Where there is evidence as strong as that produced in this case, evidence which, when tested by the rule favoring the plaintiff on a motion for directed verdict, could leave reasonable minds in doubt, it is almost uniformly held that the questions of negligence and causation are for the jury. Hill v. Merrick, 147 Or. 244, 31 P.2d 663 (1934); Marshall v. Nugent, 222 F.2d 604, 58 A.L.R. 2d 251 (First Cir.1955); Miller v. Staton, supra; Coca v. Arceo, supra; Reilley v. 180 Club, Inc., 14 N.J. Super. 420, 82 A.2d 210 (1951). In Marshall v. Nugent, supra, the court said:

"When an issue of proximate cause arises in a borderline case, as not infrequently happens, we leave it to the jury with appropriate instructions. We do this because it is deemed wise to *67 obtain the judgment of the jury, reflecting as it does the earthly viewpoint of the common man — the prevalent sense of the community — as to whether the causal relation between the negligent act and the plaintiff's harm which in fact was a consequence of the tortious act is sufficiently close to make it just and expedient to hold the defendant answerable in damages. That is what the courts have in mind when they say the question of proximate causation is one of fact for the jury. [Citing cases] It is similar to the issue of negligence, which is left to the jury as an issue of fact. Even where on the evidence the facts are undisputed, if fair-minded men might honestly and reasonably draw contrary inferences as to whether the facts do or do not establish negligence, the court leaves such issue to the determination of the jury * * *." 222 F.2d at 611.

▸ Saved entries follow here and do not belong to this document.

Relaxed structures: amorphous SiO2/HfO2 with an oxide layer of 75% Gd and 25% Al

Each slab has the added oxide between SiO2 below and HfO2 above. Learned potentials melted, quenched and relaxed it. DFT then relaxed only its middle, for up to 12 steps.

A slab (Al2Gd6Hf24O108Si24), relaxed in r2SCAN:
164
Lattice="10.5 0 0 0 10.5 0 0 0 29" pbc="T T F"
O 4.413 2.258 5.217
O 3.94 5.146 5.268
O 2.058 3.404 5.406
O 4.41 7.723 5.522
O 5.436 10.142 5.609
O 2.868 0.084 5.678
O 1.858 6.798 5.677
O 9.622 7.086 5.726
Si 3.628 3.621 5.751
O 0.536 1.276 5.915
O 7.02 7.79 5.883
Si 4.308 0.776 5.966
Si 3.434 6.524 6.003
O 0.703 9.109 6.096
O 10.113 3.799 6.247
Si 5.616 8.594 6.173
Si 0.883 2.815 6.335
O 7.891 5.193 6.356
Si 0.564 7.515 6.354
Si 1.424 10.497 6.415
Si 8.194 6.815 6.477
Si 8.693 3.921 7.02
O 8.135 2.381 7.068
O 3.928 3.719 7.34
O 4.317 1.161 7.558
O 3.536 6.479 7.613
O 5.439 8.671 7.789
O 1.507 2.741 7.852
O 0.491 7.145 7.95
O 1.609 0.13 8.037
O 6.822 0.281 8.086
O 8.406 7.182 8.057
Si 4.563 2.6 8.295
Si 7.302 1.797 8.352
O 6.127 2.892 8.393
O 8.848 4.271 8.581
Si 1.221 1.483 8.839
Si 6.03 9.64 8.94
O 10.127 1.528 9.047
Si 9.74 7.282 8.996
Si 3.53 6.565 9.297
O 9.677 8.707 9.681
O 3.973 2.749 9.776
O 2.927 5.132 9.824
O 7.827 1.834 9.887
O 5.043 6.608 9.91
O 5.114 10.482 10.029
Si 8.89 4.725 10.105
O 9.727 6.102 10.142
O 2.569 7.662 10.127
O 6.807 8.87 10.227
O 1.814 1.387 10.319
Si 9.341 1.944 10.371
Si 3.647 4.028 10.728
O 7.442 4.826 10.778
O 9.626 3.468 10.898
Al 5.974 5.79 11.145
Si 6.006 9.947 11.335
O 9.732 0.896 11.553
O 4.922 4.436 11.631
Gd 8.881 9.135 11.586
Si 2.019 8.006 11.668
Si 2.267 1.818 11.772
O 2.586 3.424 11.822
O 7.228 0.16 12.018
O 0.433 8.165 12.061
O 2.468 9.53 12.134
O 3.668 1.202 12.354
Relaxed structures from a DFT study of O on N's site at the threading mixed (a+c) dislocation in AlN (P63mc)

They can include metastable forms and reference structures, such as a clean host or a free molecule. Learned potentials proposed many of the starting structures, and made any amorphous part.

The defect in the dipole's cell (Al336N335O, charge -1), relaxed in r2SCAN:
672
Lattice="18.421 -18.8895 1.8583 18.7425 18.8895 -2.6399 0 0 9.9566" pbc="T T T"
N 22.874 11.664 -1.557
N 19.803 11.712 -1.452
N 16.678 11.758 -1.523
N 15.205 14.56 -1.475
Al 27.497 7.265 -1.38
Al 25.93 9.87 -1.264
N 18.412 14.445 -1.294
N 21.52 14.387 -1.3
Al 13.491 9.926 -1.187
Al 24.456 7.204 -1.072
Al 26.132 4.555 -1.029
Al 15.12 7.196 -1.02
Al 16.642 9.932 -0.981
Al 22.87 9.876 -1.007
Al 24.439 12.531 -1.027
Al 15.092 12.686 -1.033
N 20.384 17.111 -0.988
N 17.321 17.2 -0.976
Al 18.27 7.218 -0.901
Al 21.383 7.204 -0.916
Al 19.776 9.906 -0.913
Al 28.017 1.962 -0.751
Al 16.858 4.514 -0.806
Al 19.99 4.519 -0.772
Al 23.081 4.513 -0.835
Al 18.262 12.622 -0.838
Al 21.379 12.579 -0.843
Al 24.906 1.834 -0.65
Al 16.906 15.385 -0.663
Al 34.504 1.128 -0.616
Al 18.711 1.822 -0.576
Al 21.81 1.817 -0.594
Al 20.026 15.298 -0.604
Al 29.654 -0.662 -0.461
Al 23.621 -0.885 -0.369
Al 26.705 -0.837 -0.374
Al 31.117 1.758 -0.376
N 31.942 4.887 -0.305
Al 18.912 18.035 -0.283
N 30.327 -4.363 -0.118
Al 25.47 -3.583 -0.103
Al 9.437 0.45 -0.065
Al 33.353 3.765 -0.056
N 7.088 4.4 -0.014
Al 28.661 -3.478 0.119
Al 6.541 0.777 0.055
Al 3.482 0.875 0.061
Al 27.178 -6.279 0.177
Al 13.178 -3.665 0.24
N 8.83 7.07 0.298
Al 5.419 3.534 0.39
N 28.94 4.803 0.353
N 10.397 9.868 0.44
Al 30.33 -6.164 0.493
N 10.374 4.249 0.476
N 27.428 7.311 0.501
N 8.698 -4.651 0.629
Al 8.615 3.422 0.601
Al 30.535 3.944 0.575
N 11.968 7.086 0.638
N 25.882 9.91 0.621
Al 11.758 -6.344 0.715
Al 7.186 6.191 0.701
N 13.517 9.913 0.73
N 7.156 -7.262 0.791
N 24.426 7.216 0.815
N 26.083 4.563 0.852
Al 29.017 6.494 0.942
N 15.135 7.176 0.893
N 16.662 9.915 0.927
N 22.846 9.895 0.886
N 24.39 12.575 0.861
N 15.145 12.651 0.879
Al 10.246 -8.987 0.988
Al 10.253 -3.859 0.99
N 13.692 4.396 0.957
Al 10.362 6.103 1.035
N 18.282 7.205 1.004
N 21.38 7.202 0.982
N 19.775 9.911 0.988
Al 32.22 -3.308 1.083
N 32.766 -1.498 1.14
N 28.051 1.977 1.141
N 16.877 4.489 1.103
N 20.004 4.503 1.13
N 23.081 4.503 1.059
Al 27.458 9.053 1.061
N 18.264 12.633 1.07
N 21.354 12.605 1.055
Al 8.725 -6.398 1.203
N 5.794 -4.566 1.158
N 24.935 1.812 1.247
Al 11.936 8.945 1.172
N 16.89 15.394 1.246
N 29.688 -0.979 1.325
N 34.549 1.097 1.282
N 12.509 1.604 1.331
N 15.625 1.76 1.315
N 18.731 1.8 1.327
N 21.833 1.798 1.308
Al 25.999 6.351 1.322
Al 13.51 11.76 1.298
N 19.99 15.332 1.3
N 31.506 1.207 1.429
Al 27.676 3.775 1.399
Al 13.565 6.245 1.404
Al 15.077 9.009 1.429
Al 24.405 8.991 1.375
N 7.784 -1.962 1.499
N 20.551 -0.905 1.541
N 23.639 -0.908 1.53
N 26.724 -0.866 1.524
Al 12.172 3.432 1.54
Al 22.946 6.303 1.548
Al 21.328 8.994 1.545
Al 16.675 11.719 1.545
Al 22.89 11.661 1.531
N 4.713 -1.831 1.598
N 11.325 -1.325 1.638
N 14.365 -0.988 1.639
N 17.459 -0.912 1.575
Al 16.729 6.309 1.584
Al 19.855 6.31 1.628
Al 18.22 9.012 1.56
Al 19.804 11.698 1.625
Al 15.274 14.421 1.591
N 18.867 18.076 1.617
N 22.314 -14.388 1.716
N 19.201 -14.316 1.738
Al 7.355 -3.741 1.724
N 22.355 -3.619 1.743
Al 34.361 -0.709 1.71
Al 15.342 3.58 1.713
Al 24.661 3.621 1.655
N 19.256 -3.602 1.763
N 25.484 -3.612 1.806
N 9.412 0.481 1.796
Al 18.479 3.614 1.774
Al 21.586 3.608 1.757
N 33.356 3.789 1.807
Al 18.405 14.41 1.787
Al 21.509 14.365 1.783
Al 18.827 -17.949 1.948
N 16.137 -14.24 1.913
N 24.071 -11.751 1.933
N 20.927 -11.679 1.881
N 22.545 -9.023 1.941
N 20.942 -6.31 1.885
N 24.061 -6.333 1.92
N 16.183 -3.617 1.873
Al 31.284 -0.536 1.912
N 6.552 0.819 1.944
Al 23.431 0.913 1.949
Al 26.588 0.984 1.882
N 17.833 -11.621 1.987
N 19.431 -8.977 1.969
N 17.852 -6.284 1.972
Al 4.359 -3.638 1.968
N 28.653 -3.608 2.038
Al 14.141 0.839 2.013
N 3.506 0.905 1.96
Al 17.223 0.904 1.994
Al 20.32 0.909 1.981
Al 29.811 1.892 2.047
N 25.683 -9.06 2.054
N 16.356 -8.934 2.143
N 27.194 -6.322 2.085
N 13.153 -3.742 2.107
Al 33.055 1.987 2.084
Al 17.308 17.148 2.129
Al 20.356 17.083 2.09
Al 20.718 -15.286 2.221
N 14.783 -6.31 2.195
Al 19.042 -1.791 2.217
Al 22.133 -1.798 2.193
Al 25.237 -1.772 2.203
Al 28.332 -1.735 2.224
Al 11.173 0.523 2.181
Al 17.651 -15.214 2.319
N 14.79 -11.519 2.256
Al 15.964 -1.809 2.29
Al 9.488 -1.498 2.342
Al 6.331 -1.017 2.278
Al 3.231 -0.917 2.328
N 5.441 3.571 2.297
Al 22.463 -12.619 2.431
N 30.387 -6.201 2.414
Al 20.825 -4.499 2.386
Al 23.942 -4.505 2.405
Al 12.909 -1.952 2.4
Al 19.365 -12.563 2.464
Al 20.978 -9.897 2.521
N 13.27 -8.919 2.462
Al 19.407 -7.186 2.535
Al 22.504 -7.214 2.501
Al 17.751 -4.485 2.464
Al 27.093 -4.483 2.549
N 8.629 3.428 2.492
N 30.375 3.719 2.451
Al 17.898 -9.857 2.631
Al 24.094 -9.946 2.559
Al 25.631 -7.23 2.599
N 11.706 -6.309 2.594
N 7.211 6.209 2.61
Al 16.302 -12.501 2.656
N 11.722 -11.51 2.691
Al 27.236 -9.977 2.742
Al 16.351 -7.167 2.706
Al 14.723 -4.525 2.663
Al 8.186 1.586 2.651
Al 5.102 1.743 2.657
Al 2.025 1.815 2.664
Al 28.783 -7.167 2.828
N 10.129 -3.636 2.763
Al 31.925 4.613 2.811
N 28.967 6.372 2.827
N 8.834 8.899 2.799
Al 14.849 -9.79 2.896
N 10.191 -8.949 2.869
N 27.419 9 2.945
Al 13.293 -7.163 3.022
Al 30.363 -4.355 2.968
N 32.147 -3.475 2.961
Al 7.089 4.363 3.049
N 10.415 6.103 2.957
Al 13.307 -12.36 3.073
N 8.67 -6.337 3.082
Al 11.694 -4.522 3.104
N 11.966 8.927 3.089
N 25.943 6.308 3.213
N 13.535 11.748 3.219
Al 11.782 -9.785 3.284
N 27.564 3.658 3.292
N 13.592 6.226 3.314
N 15.097 8.997 3.34
N 24.368 8.971 3.266
N 12.15 3.442 3.431
N 22.904 6.28 3.445
Al 8.799 7.061 3.358
N 21.31 8.987 3.442
N 22.874 11.665 3.422
Al 10.249 -7.21 3.459
Al 29.119 4.615 3.526
N 16.725 6.292 3.49
N 19.831 6.291 3.529
N 18.223 9.002 3.464
Al 10.363 9.865 3.5
N 16.704 11.708 3.458
N 19.809 11.708 3.526
N 15.335 14.391 3.478
N 7.26 -3.652 3.591
N 34.289 -0.696 3.563
N 15.319 3.558 3.62
N 24.585 3.583 3.55
Al 10.42 4.279 3.561
Al 27.492 7.246 3.595
Al 8.816 -4.605 3.747
N 18.443 3.588 3.678
N 21.532 3.577 3.657
Al 11.949 7.1 3.699
Al 25.929 9.867 3.717
N 18.423 14.442 3.696
N 21.521 14.39 3.681
N 31.353 -0.548 3.756
N 26.463 0.923 3.788
N 29.558 1.264 3.8
Al 13.492 9.911 3.791
N 18.858 -17.919 3.852
Al 7.199 -7.236 3.89
N 4.298 -3.591 3.861
N 14.113 0.804 3.908
N 17.184 0.87 3.894
N 20.27 0.875 3.882
N 23.362 0.872 3.852
Al 24.45 7.207 3.908
Al 32.717 -1.636 3.998
N 33.033 2.069 3.957
Al 13.668 4.443 4.018
Al 26.104 4.565 3.957
Al 15.12 7.19 3.959
Al 16.653 9.904 4.006
Al 22.869 9.878 3.973
Al 24.439 12.531 3.953
Al 15.131 12.603 3.986
N 20.372 17.114 3.993
N 17.299 17.186 4.025
N 20.736 -15.256 4.124
N 18.997 -1.826 4.116
N 22.088 -1.834 4.095
N 25.188 -1.82 4.108
N 28.276 -1.751 4.115
N 11.154 0.555 4.057
Al 23.069 4.515 4.143
Al 18.272 7.21 4.08
Al 21.38 7.204 4.063
Al 19.778 9.903 4.066
Al 18.267 12.614 4.141
Al 21.38 12.58 4.137
N 17.659 -15.19 4.213
N 15.92 -1.849 4.186
N 9.427 -1.384 4.246
N 6.274 -0.96 4.181
N 3.18 -0.869 4.228
Al 27.936 1.968 4.237
Al 16.856 4.511 4.173
Al 19.986 4.517 4.207
N 22.473 -12.596 4.333
Al 5.806 -4.586 4.256
N 20.791 -4.524 4.286
N 23.917 -4.532 4.313
N 12.886 -2.01 4.279
Al 24.895 1.832 4.314
Al 16.878 15.355 4.325
N 19.362 -12.543 4.359
N 20.968 -9.889 4.42
N 19.378 -7.196 4.431
N 22.489 -7.224 4.404
N 17.705 -4.517 4.358
Al 34.487 1.029 4.391
Al 31.404 1.245 4.366
Al 12.509 1.673 4.401
Al 15.608 1.793 4.389
Al 18.709 1.82 4.402
Al 21.807 1.815 4.383
Al 20.022 15.299 4.379
N 16.284 -12.49 4.543
N 17.871 -9.853 4.523
N 24.1 -9.941 4.465
N 25.634 -7.242 4.51
N 14.659 -4.565 4.547
N 27.085 -4.502 4.462
Al 29.653 -0.592 4.464
N 8.136 1.649 4.543
Al 17.387 -16.997 4.602
N 16.3 -7.19 4.595
Al 7.73 -2.036 4.6
Al 20.532 -0.887 4.618
Al 23.621 -0.888 4.607
Al 26.698 -0.831 4.594
N 5.061 1.789 4.556
N 1.979 1.856 4.564
N 28.797 -7.197 4.744
Al 4.68 -1.862 4.676
Al 11.293 -1.207 4.735
Al 14.351 -0.946 4.717
Al 17.443 -0.887 4.653
N 31.844 4.689 4.689
Al 18.884 18.029 4.705
Al 19.235 -14.351 4.825
Al 22.333 -14.416 4.791
N 14.794 -9.828 4.783
Al 19.243 -3.586 4.843
Al 22.337 -3.601 4.817
N 13.238 -12.47 4.947
N 13.233 -7.203 4.907
N 30.352 -4.383 4.863
Al 25.459 -3.586 4.876
Al 9.438 0.45 4.912
Al 33.388 3.728 4.909
Al 16.181 -14.291 4.995
Al 24.064 -11.76 5.003
Al 20.938 -11.692 4.96
Al 22.538 -9.02 5.015
Al 20.934 -6.299 4.963
Al 24.043 -6.318 4.992
N 11.609 -4.607 4.974
Al 16.18 -3.593 4.96
Al 6.542 0.778 5.034
Al 3.483 0.874 5.042
N 7.086 4.399 4.964
Al 17.857 -11.643 5.071
Al 25.662 -9.053 5.123
Al 19.437 -8.978 5.051
Al 17.852 -6.278 5.057
Al 28.628 -3.521 5.054
N 11.733 -9.842 5.166
Al 16.368 -8.953 5.235
Al 27.169 -6.29 5.156
Al 13.176 -3.668 5.22
N 10.193 -7.253 5.339
Al 14.798 -6.298 5.292
N 8.827 7.064 5.275
Al 14.815 -11.603 5.364
Al 5.418 3.534 5.369
N 29.066 4.56 5.405
N 10.383 9.85 5.414
Al 30.316 -6.219 5.471
N 10.373 4.247 5.454
N 27.46 7.236 5.47
Al 13.305 -8.954 5.56
N 8.697 -4.652 5.609
Al 8.614 3.421 5.579
N 11.967 7.083 5.617
N 25.898 9.883 5.6
Al 11.756 -6.349 5.696
Al 32.12 -3.69 5.697
Al 7.184 6.189 5.679
N 13.512 9.908 5.707
Al 11.784 -11.593 5.799
N 7.155 -7.262 5.772
N 32.74 -1.792 5.843
Al 30.635 3.676 5.801
N 26.11 4.527 5.843
N 24.441 7.201 5.797
N 24.395 12.565 5.84
N 13.692 4.396 5.935
Al 29.043 6.364 5.886
N 15.135 7.177 5.873
N 16.654 9.928 5.914
N 22.851 9.89 5.866
N 15.102 12.679 5.895
Al 10.247 -8.996 5.973
Al 10.253 -3.861 5.974
N 23.083 4.501 6.038
Al 10.361 6.101 6.013
N 18.281 7.209 5.984
N 21.383 7.203 5.961
Al 27.475 9.001 6.029
N 19.773 9.915 5.967
N 18.251 12.64 6.045
N 21.35 12.604 6.034
N 5.793 -4.565 6.138
N 28.017 1.842 6.128
N 31.219 1.875 6.132
N 16.877 4.489 6.082
N 20.004 4.504 6.109
Al 8.726 -6.4 6.183
N 24.921 1.803 6.22
Al 11.93 8.941 6.151
N 16.807 15.403 6.232
N 29.75 -0.809 6.33
N 34.411 1.067 6.286
N 12.509 1.603 6.31
N 15.624 1.759 6.293
N 18.73 1.8 6.305
N 21.828 1.798 6.286
Al 26.014 6.322 6.307
Al 13.477 11.755 6.282
N 19.966 15.333 6.282
Al 27.677 3.652 6.387
Al 13.565 6.244 6.383
Al 15.073 9.012 6.41
Al 24.411 8.981 6.353
N 17.33 -16.964 6.501
N 7.782 -1.962 6.479
N 20.549 -0.906 6.519
N 23.638 -0.91 6.508
N 26.711 -0.872 6.493
Al 12.172 3.431 6.518
Al 22.95 6.301 6.527
Al 18.215 9.02 6.54
Al 21.328 8.996 6.523
Al 22.889 11.658 6.509
Al 16.65 11.75 6.528
Al 15.061 14.544 6.522
N 4.708 -1.829 6.578
N 11.323 -1.328 6.617
N 14.363 -0.991 6.618
N 17.457 -0.913 6.553
Al 34.194 -0.803 6.587
Al 24.658 3.613 6.633
Al 16.728 6.311 6.563
Al 19.856 6.313 6.607
Al 19.794 11.705 6.603
N 18.854 18.081 6.599
N 22.313 -14.388 6.695
N 19.2 -14.321 6.719
Al 7.355 -3.741 6.703
N 19.254 -3.605 6.742
N 22.352 -3.62 6.721
Al 15.342 3.58 6.692
Al 21.585 3.608 6.736
N 25.476 -3.614 6.784
N 9.411 0.481 6.775
Al 18.479 3.614 6.753
N 33.356 3.835 6.802
Al 18.354 14.422 6.753
Al 21.495 14.366 6.76
Al 18.831 -17.96 6.937
N 16.137 -14.246 6.884
N 24.07 -11.751 6.912
N 20.925 -11.68 6.86
N 19.427 -8.979 6.947
N 22.543 -9.024 6.919
N 20.939 -6.312 6.863
N 24.057 -6.334 6.897
Al 4.358 -3.637 6.948
N 16.18 -3.621 6.852
N 6.548 0.819 6.923
N 3.494 0.905 6.94
Al 23.419 0.91 6.93
Al 26.528 0.956 6.894
Al 29.67 1.021 6.859
N 17.829 -11.626 6.963
N 25.681 -9.059 7.033
N 17.846 -6.29 6.951
N 28.637 -3.57 6.951
Al 31.297 -1.652 7.042
Al 14.14 0.838 6.991
Al 17.221 0.903 6.972
Al 20.317 0.909 6.96
N 16.344 -8.953 7.122
N 27.189 -6.314 7.063
N 13.15 -3.747 7.087
Al 32.909 2.043 7.064
Al 20.344 17.086 7.066
Al 17.273 17.169 7.077
Al 20.718 -15.287 7.201
N 14.768 -11.574 7.241
N 14.777 -6.32 7.175
Al 19.04 -1.793 7.195
Al 22.131 -1.8 7.172
Al 25.228 -1.782 7.189
Al 28.303 -1.716 7.186
Al 11.172 0.522 7.16
Al 17.648 -15.23 7.288
Al 15.962 -1.812 7.268
Al 9.485 -1.494 7.319
Al 6.328 -1.016 7.257
Al 3.223 -0.917 7.308
N 5.438 3.571 7.276
Al 19.363 -12.566 7.441
Al 22.462 -12.62 7.409
N 13.261 -8.945 7.441
N 30.327 -6.269 7.38
Al 17.749 -4.489 7.442
Al 20.824 -4.501 7.365
Al 23.937 -4.508 7.387
Al 12.907 -1.956 7.379
Al 20.976 -9.898 7.499
Al 24.092 -9.946 7.537
Al 19.405 -7.188 7.513
Al 22.501 -7.215 7.48
Al 27.091 -4.465 7.529
N 31.863 -3.63 7.512
N 8.627 3.428 7.47
O 30.494 4.058 7.549
Al 16.308 -12.514 7.637
Al 17.896 -9.861 7.609
Al 25.627 -7.227 7.578
N 11.705 -6.321 7.574
Al 14.72 -4.532 7.642
Al 8.184 1.587 7.63
Al 5.096 1.743 7.635
Al 2.006 1.813 7.642
N 7.211 6.209 7.588
N 11.719 -11.574 7.667
Al 27.228 -9.987 7.722
Al 16.346 -7.178 7.683
N 10.129 -3.646 7.745
N 10.199 -8.977 7.85
Al 28.753 -7.199 7.82
Al 32.054 4.8 7.83
N 28.972 6.42 7.762
N 8.836 8.899 7.78
Al 14.837 -9.823 7.87
Al 30.271 -4.431 7.924
N 10.416 6.104 7.936
N 27.421 9.005 7.914
Al 13.287 -12.471 8.006
Al 13.29 -7.182 8
Al 7.088 4.363 8.027
N 8.673 -6.35 8.06
Al 11.693 -4.533 8.084
N 11.967 8.93 8.067
N 25.962 6.302 8.196
N 24.372 8.967 8.243
N 13.522 11.761 8.198
Al 11.783 -9.835 8.262
N 27.616 3.634 8.251
N 13.593 6.229 8.293
Al 8.8 7.062 8.338
N 15.093 9.007 8.319
Al 10.251 -7.231 8.436
N 12.151 3.443 8.409
N 22.909 6.278 8.422
N 18.215 9.016 8.443
N 21.309 8.988 8.42
N 34.288 -0.615 8.506
N 24.603 3.581 8.525
Al 10.421 4.281 8.541
Al 29.072 4.714 8.48
N 16.725 6.296 8.468
N 19.831 6.296 8.507
Al 10.368 9.872 8.483
N 7.259 -3.658 8.569
N 15.32 3.56 8.598
N 21.539 3.579 8.636
Al 8.814 -4.615 8.724
N 31.249 -0.945 8.659
N 29.547 1.077 8.705
N 18.445 3.59 8.656
Al 11.95 7.104 8.677
N 18.823 -17.925 8.836
N 4.292 -3.595 8.841
N 23.368 0.877 8.833
N 26.481 0.933 8.796
Al 7.205 -7.254 8.866
N 14.114 0.806 8.886
N 17.186 0.872 8.872
N 20.273 0.878 8.861
N 11.153 0.556 9.035
N 32.936 2.07 8.954
Al 13.669 4.444 8.996
N 20.73 -15.259 9.102
N 18.998 -1.823 9.094
N 22.088 -1.831 9.073
N 25.182 -1.816 9.089
N 28.235 -1.769 9.056
N 17.645 -15.201 9.18
Al 5.804 -4.592 9.233
N 15.922 -1.846 9.164
N 9.427 -1.385 9.223
N 6.273 -0.963 9.159
N 3.174 -0.871 9.207
N 22.473 -12.597 9.311
N 19.363 -12.547 9.336
N 17.708 -4.512 9.335
N 20.794 -4.522 9.265
N 23.922 -4.531 9.293
N 12.888 -2.007 9.257
N 20.971 -9.89 9.398
N 24.101 -9.94 9.444
N 19.381 -7.194 9.409
N 22.492 -7.223 9.383
N 27.102 -4.489 9.443
Al 32.781 -1.046 9.367
Al 12.51 1.674 9.379
Al 15.609 1.795 9.367
N 16.298 -12.479 9.525
N 17.878 -9.848 9.501
N 25.638 -7.239 9.489
N 14.662 -4.559 9.525
N 8.135 1.648 9.52
N 5.061 1.789 9.534
N 1.979 1.858 9.539
Al 17.323 -17.014 9.559
N 16.308 -7.178 9.57
Al 7.73 -2.039 9.577
Al 17.444 -0.885 9.631
Al 20.533 -0.885 9.596
N 28.799 -7.196 9.738
Al 4.677 -1.864 9.654
Al 11.294 -1.206 9.713
Al 14.352 -0.943 9.694
Al 19.227 -14.358 9.798
Al 22.33 -14.417 9.769
N 14.81 -9.793 9.751
Al 19.246 -3.583 9.821
Al 22.341 -3.599 9.795
N 13.267 -12.375 9.876
Al 20.939 -11.693 9.938
N 13.237 -7.192 9.883
Al 20.937 -6.297 9.941
Al 16.183 -3.589 9.936
Al 16.201 -14.28 9.983
Al 24.065 -11.76 9.981
Al 19.442 -8.975 10.029
Al 22.54 -9.019 9.994
Al 17.858 -6.271 10.034
Al 24.047 -6.316 9.971
N 11.612 -4.604 9.952
Al 17.868 -11.636 10.052
N 11.739 -9.819 10.141
Al 25.665 -9.05 10.101
Al 16.381 -8.935 10.211
Al 14.841 -11.551 10.328
N 10.193 -7.246 10.315
Al 14.803 -6.291 10.268
Al 13.312 -8.939 10.534
Al 11.791 -11.561 10.766
N 17.34 -16.93 11.454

It is my opinion that the evidence and the law applicable are such that the case should have been submitted to the jury with proper instructions. Therefore, I would reverse the order of the trial court and remand the case for a new trial.

NOTES

[1] See, e.g., Moone v. Smith, 6 Ga. App. 649, 65 S.E. 712 (1904) (quarrel on defendant's premises had continued ten or fifteen minutes prior to plaintiff's injury without any effort by defendant to call police or intervene); Molloy v. Coletti, 114 Misc. 177, 186 N.Y.S. 730 (1920) (defendant had notice of continued offensive, boisterous and unlawful conduct of other patrons and made no effort to protect the plaintiff); Shank v. Riker Restaurants Associates, Inc., 28 Misc. 2d 835, 216 N.Y.S.2d 118, affirmed 15 A.D.2d 458, 222 N.Y.S.2d 683 (1961) (plaintiff's attacker had misbehaved for twenty-five minute period prior to attack on plaintiff); Connolly v. Nicollet Hotel, 254 Minn. 373, 95 N.W.2d 657, 74 A.L.R. 2d 1227 (1959) (plaintiff injured by object falling from hotel window during course of disorderly convention). Edwards v. Great American Insurance Co., 146 So. 2d 260 (La. Ct. App. 1962) is not in point. It denies a trespasser recovery for injuries incurred when the defendant fired a shotgun at him.